In this offseason alone, the Yankees have spent $432.5 million on three free agents: pitchers CC Sabathia and A.J. Burnett and first baseman Mark Teixeira. To get Sabathia and Burnett, New York bid above market prices. For Teixeira they shot appropriately high. yet all those moves pale in comparison to what the Yankees could have bought with the same money in the downtrodden stock market: Freddie Mac, a controlling ownership of Churchill Downs, half of the New York Times or one-third of Foot Locker.

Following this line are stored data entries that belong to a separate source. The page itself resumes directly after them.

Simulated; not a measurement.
{"formula": "CsYP2O7", "space_group": "P2_1/c", "property": "effective masses", "method": {"name": "r²SCAN without spin–orbit coupling or phonons, as the bare bands' conductivity masses, averaged over each edge's carriers at 300 K", "program": "The DFT code and BoltzTraP2 26.3.1", "known_error": "We have no test on bands as narrow as its holes', whose masses depend strongly on the functional, and whose real carriers often hop as small polarons, while in our tests the electrons' masses of 12 semiconductors were 8% off HSE06's."}, "notes": ["A carrier's mass is the harmonic mean over directions.", "The distance to the next band is the least at one k-point, among the states within 0.1 eV of the edge.", "A density-of-states mass gives the effective density of states at 300 K, and can lie under the conductivity mass where a band isn't parabolic.", "Coordinates of k are in the reciprocal axes of the conventional cell.", "The remaining notes are on the crystal's structure and ground state.", "The gap in r²SCAN is typically 20 to 30% too narrow, by our tests."], "values": {"electron_mass_mₑ": 0.52, "electron_masses_by_direction_mₑ": {"at 3° from [10−1]": 0.49, "along b": 0.52, "at 4° from [101]": 0.56}, "electron_density_of_states_mass_mₑ": 0.52, "effective_density_of_conduction_states_at_300_K_per_cm3": 9.3e+18, "conduction_bottom_at": "Γ", "distance_to_the_next_conduction_band_eV": 0.77, "hole_mass_mₑ": 13, "hole_masses_by_direction_mₑ": {"along b": 9.0, "at 9° from the normal to the ab plane": 10, "at 9° from a": 41}, "hole_density_of_states_mass_mₑ": 10, "effective_density_of_valence_states_at_300_K_per_cm3": 7.9e+20, "valence_top_at": "zone-boundary point k = (0.5, 0, 0)", "distance_to_the_next_valence_band_eV": 0.0}, "structure": {"cell": {"a": 7.927, "b": 10.96, "c": 8.811, "beta": 104.36}, "sites": [["Cs", "4e", 0.1976, 0.1877, 0.0544], ["Y", "4e", 0.2364, 0.5989, 0.2532], ["P", "4e", 0.1305, 0.5977, 0.8214], ["P", "4e", 0.4264, 0.6309, 0.6833], ["O", "4e", 0.0042, 0.5042, 0.728], ["O", "4e", 0.084, 0.7262, 0.7587], ["O", "4e", 0.149, 0.5881, 0.9953], ["O", "4e", 0.319, 0.5633, 0.7938], ["O", "4e", 0.3275, 0.6057, 0.5159], ["O", "4e", 0.395, 0.0716, 0.7722], ["O", "4e", 0.4386, 0.7347, 0.2265]], "relaxed_in": "r²SCAN", "starting_structure": "a calculated one from the Materials Project"}, "ground_state": {"method": "r²SCAN", "program": "dft", "energy_above_hull_meV_per_atom": 0, "magnetic_order": "none"}, "run_times": {"this_property": ["r²SCAN single point with band energies, 6 runs (44 atoms, 16 k-points): from 9 s (bands at 1 k-point) to 3.1 min (bands at 320 k-points) on 16 vCPUs (AMD EPYC), summing to 8.2 min.", "BoltzTraP2, band interpolation and Boltzmann transport (44 atoms, 11 bands, 425 irreducible k-points): 3 s on 4 vCPUs (AMD EPYC).", "Together these used 2.2 vCPU-hours."]}}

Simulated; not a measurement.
{"formula": "TaB2", "space_group": "P6/mmm", "property": "relaxed structure and ground state", "method": {"name": "vdW-DF3-opt2", "program": "VASP 6.6.1", "in_general": "The crystal is relaxed with density functional theory in VASP, a plane-wave PAW code, using vdW-DF3-opt2, a nonlocal van der Waals functional, with spin. DFT starts from a learned potential's guess (PET-MAD or PET-OMat) where that lies near the starting structure, and from the starting structure too where the guess goes far. A few collinear magnetic orders are tried wherever a moment survives, and the relaxation keeps the starting symmetry unless such an order lowers it. All this is at 0 K, for perfectly ordered crystals, without zero-point energy, spin–orbit coupling or a Hubbard U. VASP gives the energies, forces and stresses, and our own optimiser moves the atoms and the cell, with the stress corrected for the finite cutoff."}, "values": {"volume_Å3_per_atom": 9.14, "density_g_per_cm3": 12.27, "formation_energy_eV_per_atom": -0.661, "band_gap_eV": 0.0, "magnetic_order": "none"}, "structure": {"cell": {"a": 3.09, "c": 3.315}, "sites": [["Ta", "1a", 0, 0, 0], ["B", "2d", "1/3", "2/3", 0.5]], "relaxed_in": "vdW-DF3-opt2", "starting_structure": "a measured one from the Crystallography Open Database", "before_relaxation": {"space_group": "P6/mmm", "cell": {"a": 3.098, "c": 3.24}, "sites": [["Ta", "1a", 0, 0, 0], ["B", "2d", "1/3", "2/3", 0.5]]}}, "measured": ["Measured at an unlisted temperature: a = 3.098 Å and c = 3.240 Å (Rieger et al., Monatshefte für Chemie - Chemical Monthly, 1965; COD 1510838). The relaxed volume is 1.8% larger."], "notes_on_the_results": {"notes": ["Relaxed TaB₂: space group P6/mmm, 3 atoms in the primitive cell, 9.14 Å³ per atom, 12.27 g/cm³", "Neighbours: Ta has 12 B at 2.44 Å and 8 Ta (6 at 3.09 and 2 at 3.32 Å). B has 3 B at 1.78 Å and 6 Ta at 2.44 Å.", "Formation energy: −0.661 eV per atom, from bcc Ta (space group Im-3m) and α-rhombohedral B (space group R-3m).", "Magnetism: no moments. No lower state came from starting with parallel spins.", "Band gap (vdW-DF3-opt2): none, so it is a metal. The density of states at the Fermi level, averaged over about 0.1 eV, is 0.33 per eV per atom."]}, "run_times": {"this_calculation": ["VASP, vdW-DF3-opt2 single point, 3 runs (3 atoms, light settings): from 11 s (10×10×10 k-mesh) to 27 s (10×10×10 k-mesh, spin-polarised) on 16 vCPUs, summing to 51 s.", "The learned potential PET-OMat, finite-difference Hessian to precondition DFT's relaxation, 2 runs (3 atoms): 6 to 9 s each on 4 vCPUs (AMD EPYC).", "VASP, vdW-DF3-opt2 relaxation, 2 runs (3 atoms, 3 steps): 22 s (900 k-points) and 73 s (4,624 k-points) on 16 vCPUs (AMD EPYC).", "VASP, vdW-DF3-opt2 single point with band energies (3 atoms, 2,028 k-points, bands at 317 k-points): 32 s on 16 vCPUs (AMD EPYC).", "Together these used 48 vCPU-minutes."]}}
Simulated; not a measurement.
{"formula": "VO(SeO4)", "space_group": "C2/c", "property": "altermagnetism and spin splitting", "method": {"name": "r²SCAN", "program": "dft", "known_error": "Its classing of a given order agreed with a second analysis for all 137 antiferromagnets in our tests, so it is as sure as the calculated order and structure."}, "notes": ["These values belong to the calculated collinear order, which may well not be the real one, and another order would have others.", "The remaining notes are on the crystal's structure and ground state.", "r²SCAN can choose the wrong magnetic order, or give one to a crystal that really has none."], "caution": "The crystal's structure or ground state is in some doubt; see the notes after the results.", "structure": {"cell": {"a": 7.436, "b": 7.559, "c": 7.055, "beta": 118.76}, "sites": [["V", "4a", 0, 0, 0], ["Se", "4e", 0, 0.3802, 0.25], ["O", "4e", 0, 0.9546, 0.25], ["O", "8f", 0.0149, 0.2602, 0.4523], ["O", "8f", 0.1955, 0.4832, 0.8413]], "relaxed_in": "r²SCAN", "starting_structure": "a calculated one from the Alexandria database"}, "values": {"is_altermagnet": false, "largest_spin_moment_within_a_sphere_μB": 0.78, "best_other_order_less_best_altermagnet_meV_per_magnetic_atom": -2.7}, "ground_state": {"method": "r²SCAN", "program": "dft", "energy_above_hull_meV_per_atom": 124, "magnetic_order": "antiferromagnetic"}, "notes_on_the_results": {"notes": ["In the calculated order, spins are parallel out to 3.53 Å, and opposed in all of the V–V pairs at 5.29 Å and in all at 5.30 Å. The real crystal's pattern can be another.", "It isn't an altermagnet, since a translation takes one spin's atoms to the other's, which makes the two spins' bands the same at every k-point. Of the orders that were searched, the best altermagnet lies 2.7 meV per V higher. That compares the best order of each sort on the structure and k-points of the search's rougher runs, and so leaves out what each gains by relaxing.", "The remaining notes are on the crystal's structure and ground state.", "Another structure of this formula, one built by analogy with a form of VSO₅, in space group Pnma, lies 27 meV per atom below the crystal.", "Without a U, the gap in r²SCAN of a compound with moments on an open d shell can be several times too narrow."]}}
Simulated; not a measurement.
{"formula": "Ba2(OH)2IBr", "space_group": "P3m1", "property": "relaxed structure and formation energy", "method": {"name": "r²SCAN", "program": "dft", "known_error": "On oxides and halides in our tests, it missed measured formation enthalpies by 0.07 eV per atom and volumes by 1% on average. Its competing phases and elements may have used any of our builds. Put on one zero, their energies agreed within 0.13 meV per atom in nine of ten, but about one magnetic run in fifty ended in another state."}, "notes": ["A learned potential took the relaxation's first steps, and DFT finished it. No distortion of lower symmetry was looked for, except any that an order of spins or orbitals brings, so the crystal may be unstable against one.", "The values with spin–orbit coupling rest on a further run, with no atom moved. All the others leave it out.", "The hull is built from a list of measured and predicted phases of these elements, in the same method. Most of those were relaxed by a learned potential and then loosely by DFT, which in a few left the potential's cell as it was.", "The formation energy leaves out zero-point energy, which matters with so much hydrogen.", "A label such as Ba1 counts that element's sites, in the structure's order.", "Our list of phases has no other structure of this formula, so none was compared.", "The gap in r²SCAN is typically 20 to 30% too narrow, by our tests.", "With spin–orbit coupling a gap in r²SCAN is usually too narrow, so it needn't be nearer the real one than the gap without."], "structure": {"cell": {"a": 4.507, "c": 11.448}, "sites": [["Ba", "1a", 0, 0, 0], ["Ba", "1b", "1/3", "2/3", 0.4772], ["O", "1c", "2/3", "1/3", 0.4219], ["O", "1c", "2/3", "1/3", 0.9444], ["H", "1c", "2/3", "1/3", 0.3374], ["H", "1c", "2/3", "1/3", 0.8599], ["I", "1a", 0, 0, 0.6893], ["Br", "1b", "1/3", "2/3", 0.1862]], "relaxed_in": "r²SCAN", "before_relaxation": {"source": "a calculated one from the Open Quantum Materials Database", "space_group": "P3m1", "cell": {"a": 4.495, "c": 11.404}, "sites": [["Ba", "1a", 0, 0, 0], ["Ba", "1b", "1/3", "2/3", 0.4815], ["O", "1c", "2/3", "1/3", 0.4249], ["O", "1c", "2/3", "1/3", 0.9387], ["H", "1c", "2/3", "1/3", 0.3391], ["H", "1c", "2/3", "1/3", 0.8526], ["I", "1a", 0, 0, 0.6919], ["Br", "1b", "1/3", "2/3", 0.1883]]}}, "values": {"formation_energy_eV_per_atom": -2.115, "energy_above_hull_meV_per_atom": 29, "cohesive_energy_eV_per_atom": 4.24, "band_gap_eV": 4.22, "gap_is_direct": true, "least_direct_gap_eV": 4.22, "density_g_per_cm3": 4.25, "volume_Å3_per_atom": 25.18, "magnetic_order": "none", "formation_energy_with_spin_orbit_eV_per_atom": -2.111, "band_gap_with_spin_orbit_eV": 3.9, "least_direct_gap_with_spin_orbit_eV": 3.9, "dimensions_of_bonding": 3, "is_polar": true, "nearest_neighbours_Å": {"O–H": 0.97, "Ba–O": 2.68, "H–Br": 3.12, "H–I": 3.25}, "neighbours": {"Ba1": "3 O at 2.68 Å, 3 Br at 3.36 Å and 1 I at 3.56 Å", "Ba2": "3 O at 2.68 Å, 1 Br at 3.33 Å and 3 I at 3.56 Å", "O1 and O2": "1 H at 0.97 Å and 3 Ba at 2.68 Å", "H1": "1 O at 0.97 Å, facing 3 Br at 3.12 Å (O–H···Br 124°, beyond van der Waals contact)", "H2": "1 O at 0.97 Å, facing 3 I at 3.25 Å (O–H···I 127°, beyond van der Waals contact)", "I": "3 H at 3.25 Å (bonded to other atoms) and 4 Ba at 3.56 Å", "Br": "3 H at 3.12 Å (bonded to other atoms) and 4 Ba (1 at 3.33 and 3 at 3.36 Å)"}, "lowest_mixture_of_other_formulas": [{"formula": "Ba(OH)Br", "space_group": "Pnma", "share_of_atoms": 0.5, "formation_energy_eV_per_atom": -2.215, "structure_is_from": "the Materials Project"}, {"formula": "Ba(OH)I", "space_group": "Pnma", "share_of_atoms": 0.5, "formation_energy_eV_per_atom": -2.072, "structure_is_from": "the Materials Project"}], "energy_above_that_mixture_meV_per_atom": 29}, "notes_on_the_results": {"notes": ["Through its 3 O, 1 I and 3 Br, Ba1 shares edges with 6 Ba, and corners with 6 Ba. Through its 3 O, 3 I and 1 Br, Ba2 shares edges with 6 Ba, and corners with 6 Ba.", "The formation energy is relative to bcc Ba, O₂ molecules, H₂ molecules, solid I₂ and solid Br₂.", "No moments survive from a start with parallel spins.", "The band gap is direct, at Γ. The valence bands are as high at A, to within 0.01 eV."]}, "run_times": {"relaxation_and_ground_state": ["The learned potential PET-MAD, first guess at the structure, which DFT may not use (8 atoms): 11 s on 4 vCPUs (AMD EPYC).", "r²SCAN single point, 3 runs (8 atoms): from 7 s (36 k-points) to 13 s (50 k-points, spin-polarised) on 4 vCPUs (Intel Xeon), summing to 31 s.", "r²SCAN relaxation (8 atoms, 50 k-points, 5 steps): 32 s on 4 vCPUs (Intel Xeon).", "r²SCAN single point with band energies, 2 runs (8 atoms, 50 k-points): 6 s (bands at 13 k-points) and 10 s (bands at 52 k-points) on 4 vCPUs (Intel Xeon).", "r²SCAN+SOC single point with band energies (8 atoms, 36 k-points, bands at 7 k-points): 9 s on 4 vCPUs (Intel Xeon).", "r²SCAN+SOC single point with band energies (8 atoms, 36 k-points, with a search for the band edges over many further k-points): 11 s on 16 vCPUs (Intel Xeon).", "Together these used 9.5 vCPU-minutes."]}}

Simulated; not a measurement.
{"formula": "Ni3Ru2Pt4", "space_group": "C2/m", "property": "orbital make-up of the electronic states", "method": {"name": "r²SCAN, with Löwdin's projections of the states", "program": "our DFT code", "known_error": "In our tests on 61 crystals, our DFT code and VASP agreed within 0.05 eV on a centre and 1 point on a share nine times in ten, but another choice of orbitals often changes a share by 10 to 60% of itself, and typically moves a centre by 0.1 eV, or by 0.3 for an early metal's d and 0.7 for a metal's p."}, "notes": ["Our DFT code projects the states on free atoms' orbitals, made orthogonal by Löwdin's method, and our own script averages over energy, so counts and shares are approximate.", "A shell's centre is the mean energy of the middle 80% of its filled states, over all its element's atoms, and its marks are the means around their 10% and 90% points. Its count includes its share of the bonds, so a formally empty shell has one too.", "Energies are from the Fermi level, and states are counted down to −12 eV. A shell may have gaps between its marks, so its centre is a mean and needn't be a level. Weight in a distant band can pull a mark far out, and the centre too.", "Densities of states are of both spins, and are converged to about 5%, except beside narrow peaks and in dips. Those at the Fermi level are averaged over about 0.1 eV, so beside a steep edge they take in its tail.", "The rest of the states lies in shells that aren't named, such as most elements' outer s, or in no orbital, as between the atoms. Most metals' empty p shells aren't projected on, so their neighbours' counts and shares take in part of that weight.", "These states are calculated without spin–orbit coupling, which would split Pt 5d.", "The remaining notes are on the crystal's structure and ground state.", "The magnetic orders were compared without spin–orbit coupling, which is strong on Ru, and can change which is lowest.", "r²SCAN can give a metal moments that are too large, or that the real one lacks, and can choose the wrong order."], "caution": "The crystal's structure or ground state is in some doubt; see the notes after the results.", "values": {"filled_shells": {"Ni 3d": {"electrons_per_atom": 8.8, "centre_eV": -1.9, "lower_mark_eV": -4.1, "upper_mark_eV": -0.5}, "Ru 4d": {"electrons_per_atom": 7.2, "centre_eV": -2.91, "lower_mark_eV": -6.0, "upper_mark_eV": -0.4}, "Pt 5d": {"electrons_per_atom": 8.9, "centre_eV": -4.04, "lower_mark_eV": -6.2, "upper_mark_eV": -1.1}}, "states_at_the_fermi_level_per_eV_per_atom": 1.11, "mean_states_per_eV_per_atom_in_ranges_from_the_fermi_level": {"−1.5 to 0 eV": 1.49, "−0.3 to 0 eV": 1.35, "0 to 0.3 eV": 1.01, "0 to 1.5 eV": 0.81}, "shares_at_the_fermi_level_percent": {"Ni 3d": 34, "Ru 4d": 31, "Pt 5d": 30, "the rest": 5}, "states_at_the_fermi_level_per_eV_per_atom_of_its_element": {"Ni 3d": 1.12, "Ru 4d": 1.57, "Pt 5d": 0.75}}, "structure": {"cell": {"a": 8.478, "b": 3.795, "c": 7.986, "beta": 109.15}, "sites": [["Ni", "2a", 0, 0, 0], ["Ni", "4i", 0.3322, 0, 0.4476], ["Ru", "4i", 0.3277, 0, 0.7673], ["Pt", "4i", 0.0076, 0, 0.3352], ["Pt", "4i", 0.3342, 0, 0.1112]], "relaxed_in": "r²SCAN", "starting_structure": "a calculated one from the Alexandria database"}, "ground_state": {"method": "r²SCAN", "program": "our DFT code", "energy_above_hull_meV_per_atom": 102, "magnetic_order": "ferromagnetic", "kind_of_order_is_decided_in_this_method": false}, "notes_on_the_results": {"notes": ["Within 1.5 eV of the Fermi level the density of states, per eV and atom and averaged over about 0.1 eV, is highest (1.75) at −1.10 eV. Within 1.5 eV of the Fermi level it is lowest (0.32) at the upper end of that range.", "The remaining notes are on the crystal's structure and ground state.", "The magnetic order is undecided, since the lowest states are too close to rank with confidence."]}, "run_times": {"this_property": ["Our DFT code, r²SCAN single point with density of states (9 atoms, 11×11×11 k-mesh, 20×20×20 k-mesh for the density of states, spin-polarised): 7.5 min on 16 vCPUs (Intel Xeon)."]}}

That’s right, Steinbrenner, Steinbrenner and Steinbrenner, Inc., clearly could have spent their money a bit more wisely, according to CNBC Sports Business guru Darren Rovell. Two years ago Freddie Mac was booming, and there’s no reason the organization couldn’t return to their previous glory of share-price highs. Just think: The Yankees could own one of the largest mortgage brokerages in history. They could call it Yankee Homes and go buy up one-third of New England delinquincies, forcing Red Sox fans to sign on to “Yankee Home” deeds. The possibilities are endless.
Instead, New York has two pitchers and a slugging first baseman. For five years (assuming Sabathia doesn’t opt out). Seems like a misallocation of resources, if you ask us.